Reducing initiation interval, relaxing loop-carried dependency
- 5 years ago
I did some testing on your kernel, the problem is from your overly large unroll factor and all the memory ports it creates. If you set II_CYCLES to 5 (but not below that) and reduce UF to 16, you will get an II of 1. Moreover, at least with v19.4 (probably 19.0+ but I didn't test), you will get an II of 1 even with II_CYCLES set to 1 on Arria 10 because the compiler optimizes out the shift register and implements single-cycle accumulation instead. This bring me to a better solution to your problem if you are targeting Arria 10:
#define UF 16 kernel void shift_reg(global float* restrict compute, global float* restrict in, global float* restrict w, int N, int M, int O) { for (int i = 0; i < N; ++i) { for (int yy = 0; yy < M; ++yy) { for (int xx = 0; xx < M; ++xx) { int yy_curr = yy * M; int i_curr = i * O; float final_sum = 0.0f; int exit = O / UF; for (int j = 0; j < exit; j++) { float acc_i = 0.0; #pragma unroll for (int k = 0; k < UF; k++) { int rc = j * UF + k; acc_i += in[((((rc * M) + yy) * M) + xx)] * w[((i_curr) + rc)]; } final_sum += acc_i; } compute[((yy_curr) + xx)] = final_sum; } } } }This will give an II of 1 regardless of UF; though I think single-cycle accumulation is not available on Stratix 10 since the default target frequency on Stratix 10 is 480 MHz which is too high for single-cycle accumulation.

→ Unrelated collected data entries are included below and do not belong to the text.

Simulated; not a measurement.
{"formula": "CsRb2SiF7", "space_group": "P4/mbm", "property": "Bader charges", "method": {"name": "r²SCAN, with Bader's analysis of the density", "program": "our DFT code", "known_error": "In our tests on over 100 crystals, our DFT code's and VASP's mean charges of an element differed by 0.01 e in the median, and by about 0.3 e at most, in perchlorates, where our DFT code's match a calculation with all the electrons."}, "notes": ["A Bader charge is not an oxidation state: in a salt it's usually smaller, and in an alloy it also counts how the atoms share the space.", "Our own script averages the atoms' charges, and gives any maximum of the density on a bond between two like atoms of a non-metal or metalloid to those atoms.", "The remaining notes are on the crystal's structure and ground state.", "The gap of a halide in r²SCAN is typically 25 to 35% too narrow, by our tests."], "values": {"mean_charges_e": {"Cs": 0.93, "Rb": 0.92, "Si": 3.41, "F": -0.88}, "mean_basin_volumes_Å3": {"Cs": 33.5, "Rb": 24.8, "Si": 2.3, "F": 14.8}}, "structure": {"cell": {"a": 8.031, "c": 5.859}, "sites": [["Cs", "2a", 0, 0, 0], ["Rb", "4h", 0.1935, 0.6935, 0.5], ["Si", "2d", 0, 0.5, 0], ["F", "2b", 0, 0, 0.5], ["F", "4g", 0.1488, 0.6488, 0], ["F", "8k", 0.3948, 0.8948, 0.2068]], "relaxed_in": "r²SCAN", "starting_structure": "a measured one from the Crystallography Open Database"}, "ground_state": {"method": "r²SCAN", "program": "our DFT code", "energy_above_hull_meV_per_atom": 0, "magnetic_order": "none"}, "run_times": {"this_property": ["Our DFT code, r²SCAN single point with Bader charges (22 atoms, 175 k-points): 36 s on 4 vCPUs (AMD EPYC)."]}}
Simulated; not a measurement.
{"formula": "PaMn2Si2C", "space_group": "P4/mmm", "property": "plasma frequency and Fermi velocity", "method": {"name": "r²SCAN", "program": "The DFT code and BoltzTraP2 26.3.1", "known_error": "In our tests on 28 metals, its plasma frequencies missed the measured ones by 13% in the median and were mostly too high, most of all in the magnets Fe and FeSn, at 1.7 and 2.6 times the measured."}, "notes": ["BoltzTraP2 interpolated the bands from 546 irreducible k-points. The sums over the Fermi surface are at 300 K, without spin–orbit coupling. The plasma frequency is Drude's, unscreened. All electrons are taken to have one mean free path λ, which isn't calculated. Correlations that make electrons heavier are left out.", "In reality an actinide's 5f bands are much changed by spin–orbit coupling and by correlation, which are left out, so these figures are only a rough guide wherever those bands reach the Fermi level.", "These are the figures of the magnetic order that is given, and can change much with that order.", "The remaining notes are on the crystal's structure and ground state.", "Few compounds of Pa have been made, so a missing competing phase is likelier than usual.", "DFT can miss strong correlation in the 5f bands of protactinium, so the real states at the Fermi level may be quite different.", "r²SCAN can give a metal moments that are too large, or that the real one lacks, and can choose the wrong order."], "caution": "The crystal's structure or ground state is in some doubt; see the notes after the results.", "structure": {"cell": {"a": 3.998, "c": 5.166}, "sites": [["Pa", "1a", 0, 0, 0], ["Mn", "2e", 0, 0.5, 0.5], ["Si", "2h", 0.5, 0.5, 0.2245], ["C", "1b", 0, 0, 0.5]], "relaxed_in": "r²SCAN", "starting_structure": "a calculated one from the Alexandria database"}, "values": {"plasma_frequency_eV": 2.59, "rms_fermi_velocity_1e5_m_per_s": 2.43, "resistivity_times_mean_free_path_1e-16_ohm_m2": 19.8, "lowest_plasma_frequency_eV": 2.34, "highest_plasma_frequency_eV": 3.04, "resistivity_times_mean_free_path_along_best_axis_1e-16_ohm_m2": 15.1, "resistivity_times_mean_free_path_along_worst_axis_1e-16_ohm_m2": 23.4}, "ground_state": {"method": "r²SCAN", "program": "dft", "energy_above_hull_meV_per_atom": 4, "magnetic_order": "antiferromagnetic"}, "notes_on_the_results": {"notes": ["The plasma frequency is 2.34 eV in the ab plane and 3.04 along c, with a root mean square of 2.59. On their own k-mesh, these sums have 0.60 states per eV and atom at the Fermi level.", "The resistivity times λ is 23.4 × 10⁻¹⁶ Ω m² in the ab plane and 15.1 along c, with a harmonic mean of 19.8.", "The remaining notes are on the crystal's structure and ground state.", "In its magnetic order, a distortion strains the crystal by up to 0.3%, which is averaged out in the structure that is given."]}, "run_times": {"this_property": ["r²SCAN single point with band energies, 5 runs (12 atoms, 576 k-points, spin-polarised): from 28 s (bands at 220 k-points) to 1.7 min (bands at 320 k-points) on 16 vCPUs, summing to 4.4 min.", "BoltzTraP2, band interpolation and Boltzmann transport, 3 runs (12 atoms, 12 bands): from 4 s (91 irreducible k-points) to 8 s (546 irreducible k-points) on 4 vCPUs (AMD EPYC), summing to 19 s.", "Together these used 71 vCPU-minutes."]}}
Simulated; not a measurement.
{"formula": "Rb2KSbSe4", "space_group": "I-42m", "property": "band gap", "method": {"name": "HSE06, without phonons or spin–orbit coupling, but for the values that name the coupling", "program": "dft", "known_error": "In our tests on 150 semiconductors to which it gave 1 to 4 eV, HSE06 missed the measured gap by 0.3 eV on average, and was up to about 1 eV too narrow in ionic ones."}, "notes": ["The change that spin–orbit coupling makes to the gap is from HSE06 made self-consistent with it.", "In our tests on 16 gaps under 4 eV, HSE06 with the coupling was 0.2 eV narrower than measured on average, and it can be 1 eV narrower in an ionic crystal.", "Coordinates of k are in the reciprocal axes of the conventional cell."], "values": {"band_gap_eV": 2.51, "gap_type": "direct", "valence_top_at": "zone-boundary point k = (1, 0, 0)", "conduction_bottom_at": "zone-boundary point k = (1, 0, 0)", "least_direct_gap_eV": 2.51, "band_gap_with_spin_orbit_eV": 2.45, "least_direct_gap_with_spin_orbit_eV": 2.45}, "structure": {"cell": {"a": 8.217, "c": 7.946}, "sites": [["Rb", "4c", 0, 0.5, 0], ["K", "2a", 0, 0, 0], ["Sb", "2b", 0, 0, 0.5], ["Se", "8i", 0.175, 0.175, 0.3157]], "relaxed_in": "r²SCAN+rVV10", "starting_structure": "a calculated one from the Alexandria database"}, "ground_state": {"method": "r²SCAN+rVV10", "program": "dft", "energy_above_hull_meV_per_atom": 8, "band_gap_eV": 1.85, "band_gap_with_spin_orbit_eV": 1.8, "magnetic_order": "none"}, "run_times": {"this_property": ["HSE06 single point (8 atoms, 32 k-points): 17 s on 16 vCPUs (Intel Xeon).", "HSE06 single point with band energies (8 atoms, 3×3×3 k-mesh, bands at 1 k-point): 15 s on 16 vCPUs (Intel Xeon).", "HSE06+SOC single point with band energies (8 atoms, 3×3×3 k-mesh, bands at 1 k-point): 1.9 min on 16 vCPUs (Intel Xeon).", "Together these used 38 vCPU-minutes."]}}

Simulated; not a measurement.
{"formula": "SrCa4P8", "space_group": "C2/m", "property": "quasiparticle band gap", "method": {"name": "G₀W₀ from r²SCAN, without phonons or spin–orbit coupling, but for the values that name the coupling", "program": "dft", "known_error": "In our tests on 44 semiconductors without heavy atoms, none an oxide, G₀W₀ from r²SCAN missed the measured band gap by 0.15 eV on average, and was more often too wide."}, "notes": ["For the gap with spin–orbit coupling, each band edge is moved as the coupling moves it in r²SCAN.", "The DFT code gives the quasiparticle levels, and our own scripts extrapolate them in plane waves and k-points and interpolate them onto a denser mesh of k-points.", "Coordinates of k are in the reciprocal axes of the conventional cell."], "values": {"band_gap_eV": 2.16, "gap_type": "direct, or nearly so", "valence_top_at": "near k = (0.67, 0, −0.33)", "conduction_bottom_at": "near k = (0.67, 0, −0.33)", "least_direct_gap_eV": 2.16, "numerical_error_eV": 0.06, "quasiparticle_weight_at_valence_top": 0.75, "quasiparticle_weight_at_conduction_bottom": 0.78, "gap_between_the_same_states_in_r²SCAN_eV": 1.41, "gap_between_the_same_states_with_bare_exchange_eV": 7.3, "band_gap_with_spin_orbit_eV": 2.16, "least_direct_gap_with_spin_orbit_eV": 2.16}, "structure": {"cell": {"a": 6.993, "b": 11.929, "c": 7.545, "beta": 107.18}, "sites": [["Sr", "2a", 0, 0, 0], ["Ca", "4g", 0, 0.3262, 0], ["Ca", "4h", 0, 0.1645, 0.5], ["P", "4i", 0.2805, 0, 0.7425], ["P", "4i", 0.4486, 0, 0.3386], ["P", "8j", 0.2221, 0.3453, 0.7332]], "relaxed_in": "r²SCAN", "starting_structure": "a calculated one, made by putting other elements into a structure from the Materials Project or the Crystallography Open Database and relaxing it with the learned potential PET-OMat"}, "ground_state": {"method": "r²SCAN", "program": "dft", "energy_above_hull_meV_per_atom": 7, "band_gap_eV": 1.41, "magnetic_order": "none"}, "notes_on_the_results": {"notes": ["Other k-points, in another valley or along a flat band, lie so near an edge in energy that whether the gap is direct is too close to tell. Taken at face value, the conduction band is 0.04 eV higher at a point near k = (0.33, 1, 0) than at a point near k = (0.67, 0, −0.33).", "On 48 k-points, with the screening and the empty bands cut off at 100 eV, G₀W₀'s gap is an unconverged 2.12 eV. Extrapolating the mesh, from 24 and 48 points, changes that by 0.00 eV. Extrapolating the basis, by runs with harder PAW files and cutoffs of up to 260 eV on a coarser mesh, and by a remainder that is fitted to higher cutoffs in small cells, changes it by +0.04 eV. An edge lies between the mesh's points, where the correction is interpolated. The numerical error is about ±0.06 eV, mostly from the basis.", "Spin–orbit coupling changes r²SCAN's gap by under 0.02 eV."]}, "run_times": {"this_property": ["G₀W₀@r²SCAN quasiparticle energies with their ground state, 3 runs (13 atoms): from 38 s (24 k-points, 728 bands, 100 eV screening cutoff) to 1.9 min (4 k-points, 2,907 bands, 260 eV screening cutoff) on 16 vCPUs (Intel Xeon), summing to 4.2 min.", "G₀W₀@r²SCAN quasiparticle energies with their ground state, 3 runs (13 atoms, 4 k-points): from 32 s (728 bands, 100 eV screening cutoff) to 2.1 min (1,492 bands, 165 eV screening cutoff) on 4 vCPUs (Intel Xeon), summing to 3.5 min.", "r²SCAN single point with band energies, 2 runs (13 atoms, 32 k-points): 16 s (bands at 4 k-points) and 32 s (bands at 21 k-points) on 4 vCPUs (Intel Xeon).", "r²SCAN+SOC single point with band energies (13 atoms, 32 k-points, with a search for the band edges over many further k-points): 19 s on 16 vCPUs (Intel Xeon).", "Together these used 89 vCPU-minutes."]}}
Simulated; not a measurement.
{"formula": "AgAsSe2", "space_group": "R-3m", "property": "relaxed structure and ground state", "method": {"name": "revPBE", "program": "dft", "in_general": "The crystal is relaxed with density functional theory in a plane-wave PAW code, using revPBE, a GGA functional, with spin. DFT starts from a learned potential's guess (PET-MAD or PET-OMat) where that lies near the starting structure, and from the starting structure too where the guess goes far. A few collinear magnetic orders are tried wherever a moment survives, and the relaxation keeps the starting symmetry unless such an order lowers it. All this is at 0 K, for perfectly ordered crystals, without zero-point energy, spin–orbit coupling, a Hubbard U or long-range dispersion forces."}, "values": {"volume_Å3_per_atom": 22.43, "density_g_per_cm3": 6.31, "formation_energy_eV_per_atom": -0.008, "band_gap_eV": 0.0, "magnetic_order": "none"}, "structure": {"cell": {"a": 3.944, "c": 19.979}, "sites": [["Ag", "3a", 0, 0, 0], ["As", "3b", 0, 0, 0.5], ["Se", "6c", 0, 0, 0.2446]], "relaxed_in": "revPBE", "starting_structure": "a measured one from the Crystallography Open Database", "before_relaxation": {"space_group": "R-3m", "cell": {"a": 3.915, "c": 20.376}, "sites": [["Ag", "3a", 0, 0, 0], ["As", "3b", 0, 0, 0.5], ["Se", "6c", 0, 0, 0.24]]}}, "measured": ["Measured at an unlisted temperature: a = 3.915 Å and c = 20.376 Å (Izvestiya Vysshikh Uchebnykh Zavedenii, Khimiya i Khimicheskaya Tekhnologiya 28, 7, 1985; COD 1509200). The relaxed volume is 0.5% smaller. In the measured cell, the relaxed fractional coordinates put every atom within 0.10 Å of its measured place."], "notes_on_the_results": {"notes": ["Relaxed AgAsSe₂: space group R-3m, 4 atoms in the primitive cell, 22.43 Å³ per atom, 6.31 g/cm³", "Neighbours: Ag has 6 Se at 2.89 Å [AgSe₆ octahedron, angles 86 to 94°]. As has 6 Se at 2.76 Å [AsSe₆ octahedron]. Se has 3 As at 2.76 Å and 3 Ag at 2.89 Å. The shortest Ag–Ag distance is 3.94 Å.", "Formation energy: −0.008 eV per atom, from fcc Ag (space group Fm-3m), grey As (space group R-3m) and trigonal Se (space group P3_121).", "Magnetism: no moments. No lower state came from starting with parallel spins.", "Band gap (revPBE): none, as the valence and conduction bands overlap, by at least 0.03 eV. The density of states at the Fermi level, averaged over about 0.1 eV, is 0.04 per eV per atom."]}, "run_times": {"this_calculation": ["revPBE single point, 4 runs (4 atoms): from 2 s (392 k-points, light settings) to 7 s (392 k-points, spin-polarised, light settings) on 4 vCPUs, summing to 18 s.", "revPBE relaxation (4 atoms, 500 k-points, 5 steps): 8 s on 4 vCPUs (AMD EPYC).", "revPBE relaxation (4 atoms, 2,704 k-points, 4 steps): 49 s on 16 vCPUs (Intel Xeon).", "revPBE single point with band energies, 4 runs (4 atoms, 500 k-points): from 4 s (bands at 23 k-points) to 21 s (bands at 838 k-points) on 4 vCPUs (Intel Xeon), summing to 40 s.", "Together these used 17 vCPU-minutes."]}}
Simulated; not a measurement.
{"formula": "Nb2FeSi2", "space_group": "C2/m", "property": "altermagnetism and spin splitting", "method": {"name": "r²SCAN", "program": "dft", "known_error": "Its classing of a given order agreed with a second analysis for all 137 antiferromagnets in our tests, so it is as sure as the calculated order and structure."}, "notes": ["In the calculated order, spins are opposed in all of the Fe–Fe pairs at 2.79 Å and in none at 3.73 Å. The real crystal's pattern can be another.", "The remaining notes are on the crystal's structure and ground state.", "r²SCAN puts the magnetic metals Cr, Fe and Co too low in energy beside many of their compounds, so one that has been made can seem unstable, most of all where that element is among its competing phases.", "r²SCAN can give a metal moments that are too large, or that the real one lacks, and can choose the wrong order."], "caution": "The crystal's structure or ground state is in some doubt; see the notes after the results.", "values": {"is_altermagnet": false, "largest_spin_moment_within_a_sphere_μB": 1.15}, "structure": {"cell": {"a": 9.621, "b": 3.734, "c": 9.093, "beta": 118.86}, "sites": [["Nb", "4i", 0.0075, 0, 0.1759], ["Nb", "4i", 0.1892, 0, 0.6008], ["Fe", "4i", 0.2798, 0, 0.126], ["Si", "4i", 0.3566, 0, 0.9271], ["Si", "4i", 0.4842, 0, 0.6216]], "relaxed_in": "r²SCAN", "starting_structure": "a calculated one from the Open Quantum Materials Database"}, "ground_state": {"method": "r²SCAN", "program": "dft", "energy_above_hull_meV_per_atom": 48, "magnetic_order": "antiferromagnetic"}, "notes_on_the_results": {"notes": ["It isn't an altermagnet, since a translation takes one spin's atoms to the other's, which makes the two spins' bands the same at every k-point. None of the orders that were searched is one.", "The remaining notes are on the crystal's structure and ground state.", "Another structure of this formula, one built by analogy with a form of Nb₂NiSi₂, in space group Immm, lies 33 meV per atom below the crystal."]}}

Either way, you can still use the shift register method on Stratix 10, just don't use an unroll factor larger than 16. My guess is that if you compile your kernel with varying values of UF from 1 to 32, performance will probably go up until 4 or 8, but it will start going down after that.
P.S. You should also consider the operating frequency when doing performance comparison between different kernels.